Why LeBron James won't win Finals MVP if the Warriors win the title
It's been 47 years since the NBA Finals MVP award was given to a player on the losing team, and it's only happened once. Jerry West earned the honor back in 1969, after averaging 37.8 points during a seven-game series that his Lakers eventually lost to the Boston Celtics.
But through the first six games of this year's championship series between the Cavaliers and the Warriors, LeBron James has been so dominant that regardless of the outcome of Sunday's Game 7, it wouldn't seem to make sense to give the award to anyone else.
No matter how deserving James may be of the honor, however, he probably won't get it if the Warriors win the title.
First, let's review LeBron's case. After Cleveland fell behind 3-1 in the series, James put together two nearly flawless performances in consecutive contests to force a Game 7. Not only did he score 41 points in both Game 5 and Game 6, he's also stuffed the stat sheet to the point where he leads every other player in the series in every meaningful category.
In addition to LeBron's overall dominance, his case is helped by the fact that no one player on the Warriors has been consistently great in this series.
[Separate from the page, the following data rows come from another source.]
First-principles data

Calculations on cubic RhCd (Pm-3m, #221) with r2SCAN yield a magnetization M of 0.00 μB/atom.
With r2SCAN, we obtain for MgZr3Ga2 (Pmma) a magnetization M of 0.00 μB/atom.
With r2SCAN+D4, we obtain for orthorhombic Sb<sub>2</sub>Te<sub>3</sub> (Pnma, #62) an average volume per atom of 32.5 Å3/atom. As measured, Sb2Te3 (R-3m) has a volume of 31.24 Å³/atom (diffraction).
With HSE06, we obtain for tetragonal Bi<sub>2</sub>CuO<sub>2</sub>I<sub>3</sub> (P4/nmm, #129) a calculated VBM–CBM gap of 1.00 eV.
With PBE, we obtain for orthorhombic Tl<sub>2</sub>TiO<sub>3</sub> (Cmcm, #63) an average volume per atom of 17.6 Å3/atom.
With HSE06 under pressure (with r2SCAN+rVV10's cells and pressures), we obtain for K5TlP2S (Imm2) a HSE06 hydrostatic gap deformation potential ∂E<sub>g</sub>/∂ln V of -2.29 eV and a change in the lowest direct HSE06 energy gap per unit volumetric strain of -2.74 eV.
With r2SCAN, under hydrostatic pressure, we obtain for tetragonal Ag<sub>2</sub>AcBS<sub>4</sub> (I-42m, #121) a bulk modulus K under hydrostatic loading of 75 GPa.
Calculations on Ba2NBr (P-3m1) with r2SCAN+rVV10 yield a calculated VBM–CBM gap of 1.67 eV.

Stephen Curry and Klay Thompson have only had brief flashes of brilliance, Draymond Green hurt his team badly by committing the foul that earned him the Game 5 suspension, and Andre Iguodala hasn't had nearly the same impact that he did when he himself won the Finals MVP award in 2015.
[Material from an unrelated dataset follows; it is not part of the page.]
At the SevenNet-0+D3(BJ) (machine-learned potential) level, anatase TiO2 (I41/amd) shows a formation energy of -3.10 eV atom⁻¹. Experiment gives TiO2 (I41/amd) a formation enthalpy of -939.7 kJ/mol, or -3.246 eV/atom (anatase, 298 K).
At the DFT-PBE level, VTaGe2 (R-3m) shows a formation energy of 0.10 eV atom⁻¹.
At the DFT-r2SCAN level, PbCaTi₂O₆ (#121) shows a formation energy of -3.00 eV atom⁻¹.
According to optB88-vdW, AuSb₃ (#123) (remark: doubtful: it includes the strain energy of another functional's geometry) has a formation energy of 0.10 eV atom⁻¹.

But even when taking all of that into consideration, there are just too many things that could happen in a Warriors Game 7 victory that would make it nearly impossible for LeBron to receive the award after coming away with the loss.
If Curry or Thompson score 30-plus points in a series-clinching win, or if anyone on the team makes one or more clutch shots down the stretch that clinch a second consecutive title, the award's final destination is an easy decision. If Green or Iguodala were able to somehow force James into a rough night by shutting him down defensively, they too would be strong candidates for the award — especially given what we've seen out of LeBron over these last two games.
There's also the very real part about the logistics of handing James this trophy, especially after he just lost a game that could have given the city of Cleveland its first ever NBA title. Where would this actually take place? In the tunnel outside the locker room? In the press conference area? Certainly not on the same podium where confetti is raining down and the Warriors are wildly celebrating with the 19,596 fans in attendance.
The NBA is an entertainment business first and foremost, and there couldn't possibly be a more awkward televised moment than to see the league try to present James the award after suffering such a crushing loss. LeBron wouldn't want it under these circumstances, and it wouldn't make sense for him to get it, now matter how much he may end up deserving it.
The league confirmed that a total of only 11 media members vote on who the Finals MVP will be, so it would only take a majority of six to decide that LeBron has been the best player in the series, even if the Cavaliers lose. But since the award hasn't gone to a player on the losing team in 47 years, it's fair to say that James receiving it after a Warriors win is a long shot, at best.